Author: Oli Rushby Posted: 07 Aug 2015
By his own standards, Marc Marquez got off to a terrible start to this year’s MotoGP season. After the first three races he’d lost 30 points to championship leader Valentino Rossi after a fifth place in Qatar and dramatically crashing out in Argentina.
With two further DNFs since the third round, Marquez now sits 65 points behind the Italian.
Marquez has won just twice this season, once at Austin, where he has dominated since making his Grand Prix debut in 2013, and last time out at Sachsenring, where he made the rest of the field look slow all weekend.

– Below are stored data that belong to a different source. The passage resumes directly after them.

DFT results

wurtzite CdSe [P63mc, hexagonal], +1% uniaxial strain along [1-100] by HSE -> calculated minimum vertical band gap 1.535 eV [expt.: unstrained CdSe (P63mc): band gap 1.74 eV (300 K)]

Simulation summary

Crystal, Space group, System, Functional, Unpaired electrons (charge +3), Unpaired electrons (charge +2), Unpaired electrons (charge +1), Unpaired electrons (charge 0), Unpaired electrons (charge -1)
cubic carbon, Fd-3m, Br_C center, r²SCAN with HSE06 band edges, 0.00, 1, 0.00, 1, 2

Computed values

| compound | space group | system | functional | remark | result |
|---|---|---|---|---|---|
| Ga5As4Sb(100) | No. 44 | 8.2 Å film | DFT-PBE | - | theoretical lowest direct band-gap energy E_dir 0.948 eV |
| rock-salt indium nitride(001) | No. 225 | 18.6 Å film | DFT-PBEsol | - | ⟨dNN⟩ 2.315 Å; separation of the film's two opposite outermost atomic planes 16.26 Å; closest atom–atom distance 2.302 Å |
| GaAlO3 | No. 155 | Sn_Al, 1 in 8 | DFT-PBE | - | unit-cell edge length a 5.010 Å; unit cell dimension c 13.53 Å; average distance from the dopant site to its 6 nearest neighbors 2.159 Å; ΔV_atom/V_atom 4.047 % |
| Fe2Ni(0001) | No. 164 | 12.3 Å film | DFT-PBE | - | ⟨dNN⟩ 2.407 Å; separation of the film's two opposite outermost atomic planes 11.26 Å; closest atom–atom distance 2.314 Å |
| MoReS2Te2 | No. 44 | Bi_Te (next to 1 Mo and 2 Re), 1 in 8 | DFT-r2SCAN | - | unit-cell edge length a 7.138 Å; unit-cell edge length b 7.337 Å; unit cell dimension c 10.29 Å; average distance from the dopant site to its 3 nearest neighbors 2.932 Å; ΔV_atom/V_atom 1.096 % |
| CdZnTe2 | P3m1 | - | HSE06@PBE | - | theoretical band gap 1.46 eV |
| CuAgAl2S4 | No. 82 | - | DFT-PBE | - | theoretical band gap 1.59 eV |
| EuGe2-type calcium disilicide(11-20) | - | 9.7 Å film | DFT-PBEsol | doubtful: it includes the strain energy of another functional's geometry | γ_surf 0.95 J/m² |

Computed values

* wurtzite AlN with As on 8.33% of the anion sites, stress-free, Al48N44As4 cell: r2SCAN+rVV10 (remark: not checked against measurements) a-axis length 3.176 angstrom, lattice parameter c 5.083 angstrom
* polar orthorhombic (Pca21) ZrO₂ with Ba on 6.25% of the cation sites and compensating vacancies on 3.12% of the O sites, (111) film at 0% biaxial strain, one quasi-random Zr30Ba2O62 cell: r2SCAN+rVV10 (remark: not checked against measurements) a-axis length 5.317 angstrom, lattice parameter b 5.053 angstrom, lattice parameter c 5.141 angstrom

First-principles data

Q: What does r²SCAN give for the 119Sn Mössbauer spectrum of CaNi2Sn in P63/mmc?
A: The tin isomer shift referenced to SnO$_{2}$ or CaSnO$_{3}$ is 1.54 mm/s, the quadrupolar splitting for Sn is -1.93 mm/s, the electric field gradient V$_{zz}$ at Sn is 23.3 ×10²¹ V/m² and the tin electric field gradient (EFG) asymmetry parameter is 0.00.

Task: estimate the r2SCAN+rVV10 result for C$_{4}$H$_{8}$N$_{2}$O$_{5}$ in P2$_{1}$/c.
Answer: ΔH$_{f}$ -0.7 eV/atom

Q: What does r²SCAN give for Y4SiAs2S in P2/m?
A: The average Bader volume of Y is 15.7 Å³, the average Bader volume of Si is 33.8 Å³, the average Bader volume of As is 33.2 Å³ and the average Bader volume of S is 29.4 Å³.

Q: What does r2SCAN+rVV10 give for C7H10N6O8 in C2/c?
A: The m$_{e}$*[010] is 3.3 m₀ and the conduction-band effective mass along c is 3.8 m₀.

Simulation summary

Formula & Space group & System & Functional & Remark & Result \\
\hline
TaMo₃Se₇Te & P3m1, trigonal & - & optB88-vdW & - & density of states within about 0.4 eV of the Fermi level 0.261 states/eV per atom \\
Rh-Cd compound Rh₃Cd & P6₃/mmc, hexagonal & - & mBEEF & - & formation energy 0.1 eV per atom \\
Al2NP & Pmc21 & -2% biaxial strain in the (010) plane & PET-OMat-S (machine-learned potential) & - & mean lattice thermal conductivity at 300 K 48.54 W/(m K); mean lattice thermal conductivity at 300 K with a single isotope of each element 48.55 W/(m K) \\
cristobalite-type BAsO₄ & I4̄, tetragonal & (110)-plane biaxial strain: +2.4% & GW (G0W0 from r2SCAN) & - & calculated smallest direct gap 8.377 eV \\
Al₅PAs₂Sb₂ & Imm2, orthorhombic & - & PET-OMat-S (machine-learned potential) & - & elastic Debye temperature 351.7 K \\
indium bismuth tantalum oxide (InBi₃Ta₄O₁₆) & P1, triclinic & - & r2SCAN+D3(BJ)-ATM & doubtful: it includes the strain energy of another functional's geometry & formation energy -2.5 eV per atom \\
Li₂SnGeTe₄ & Fmm2, orthorhombic & - & GGA-PBEsol & doubtful: it relaxed to a cell whose proportions differ from the given one's by over 8% & density of states within about 0.2 eV of the Fermi level 0.086 states/eV per atom; shear modulus (Hill average) 9.62 GPa; Young's modulus (Hill average) 24.81 GPa; Poisson's ratio (Hill average) 0.289; longitudinal speed of sound in a polycrystal 2.544 km/s; transverse speed of sound in a polycrystal 1.385 km/s \\
magnesium molybdenum nickel carbide (MgMoNi₂C) & P4/mmm, tetragonal & - & DFT-LDA & - & density of states within about 0.2 eV of the Fermi level 1.046 states/eV per atom; spin polarisation near the Fermi level -24.94 %; largest spin moment on one atom 0.522 μB \\
Cu₂InGaSe₂Te₂ & C2, monoclinic & (001)-plane biaxial strain: -1.5% & r²SCAN & - & calculated smallest direct gap 0.319 eV \\
BeZnI₂Br₂ & C2, monoclinic & - & r2SCAN+D3(BJ) & doubtful & hole mass (harmonic mean over directions) 1.352 m_e \\
sodium strontium aluminum fluoride (NaSrAlF₆) & P312, trigonal & - & GGA-PBEsol & doubtful: two programs disagree under PBEsol; without LO-TO splitting & highest zone-center phonon frequency 549 cm⁻¹ \\
potassium ruthenium oxide (KRuO₃) & P4/mmm, tetragonal & - & r2SCAN-L & - & density of states within about 0.2 eV of the Fermi level 0.833 states/eV per atom \\
V2Pt3 & I4/mmm & - & r²SCAN & - & density 15.99 g/cm³; mean distance to the nearest neighbour 2.655 Å; lattice constant a 2.710 Å; lattice constant c 19.42 Å; mean distance from the Pt site to its 12 nearest neighbours 2.746 Å \\
Sc-Cu compound ScCu₅ & F4̄3m, cubic & - & WC & doubtful: it includes the strain energy of another functional's geometry & formation energy -0.2 eV per atom \\
VCrPt4 & Pmmm & +1.5% uniaxial strain along [010] & r²SCAN & doubtful & lowest optical phonon at the zone centre (negative if imaginary) 61.18 cm⁻¹ \\
TaPd & P4/mmm & - & GGA-PBEsol & - & bulk modulus 230 GPa \\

Calculated properties

crystal  symmetry  theory  incompressibility [GPa]
orthorhombic Tb3InS6 (terbium indium sulfide)  Pnnm  DFT (r2SCAN)  87
La4Cu2N  C2/m  DFT (r2SCAN)  52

The root of Marquez’ problem has been his dissatisfaction with Honda’s 2015 RC213V. The Spaniard had so much of an issue with the factory’s 2015 chassis he switched back to last year’s option for the last two races. From this, he went on to finish second, after coming agonisingly close to victory, in Assen and of course then came his victory in Germany.
Marquez is not alone in struggling with the Honda. The bike has a lot of power, potentially too much (yes, there is such a thing), and really aggressive engine braking, meaning it’s quite difficult for the Spaniard to enter corners in his usual style. Dani Pedrosa has also been struggling, as have satellite riders Cal Crutchlow and Scott Redding.
Whether Marquez continues with Honda’s 2014 chassis or not, he isn’t in as bad a position as some might think. Before the German round, the gap to the championship lead was 74 points but with the Spaniard finishing first and Rossi taking third, he made up nine points on the Italian.
If he can make up that sort of margin just a few more times, the gap begins to close substantially and with nine races remaining of the 2015 season, it is possible.
On paper, Marquez should win at Indianapolis this weekend and should Pedrosa be on form, there’s no reason he shouldn’t finish second. Indianapolis has been dominated by Honda riders since 2009, with the hard-on-the-brakes in and super-acceleration out style of the Honda suiting the iconic American circuit.
However, there have been a few changes made to the circuit layout over the past 12 months, changes that make the circuit a little more fast and flowing – meaning the Yamahas, which boast a significant advantage in mid-corner speed, have much more of a chance.
The Honda should also come in to its own at the next round at Brno, in Aragon and of course the Honda-owned Motegi circuit too – meaning there are plenty of potential chances for Marquez to bring home more points than his Yamaha rivals, and, as in Germany, should Pedrosa be there to help him increase his points haul, that’s even better.
To bridge the gap, Marquez needs an average of 7.2 points more than Rossi per race. Does that sound insurmountable? No, it’s not.
One thing against Marquez will be that the Yamahas typically enjoy a strong second half of the season. Last year the factory Yamaha duo of Rossi and Lorenzo scored more points than Marquez and Pedrosa in the second half of the season. Should that happen again, the title will go to Yamaha.
There’s an old adage in racing that ‘anything can happen’ and this season is proof of that. Who would have expected Marc Marquez, who took back-to-back titles and started last season with ten victories in a row, to fall three times in the first half of the season? With nine rounds left, anything can still happen, so let’s not be ruling any one of the three protagonists out just yet.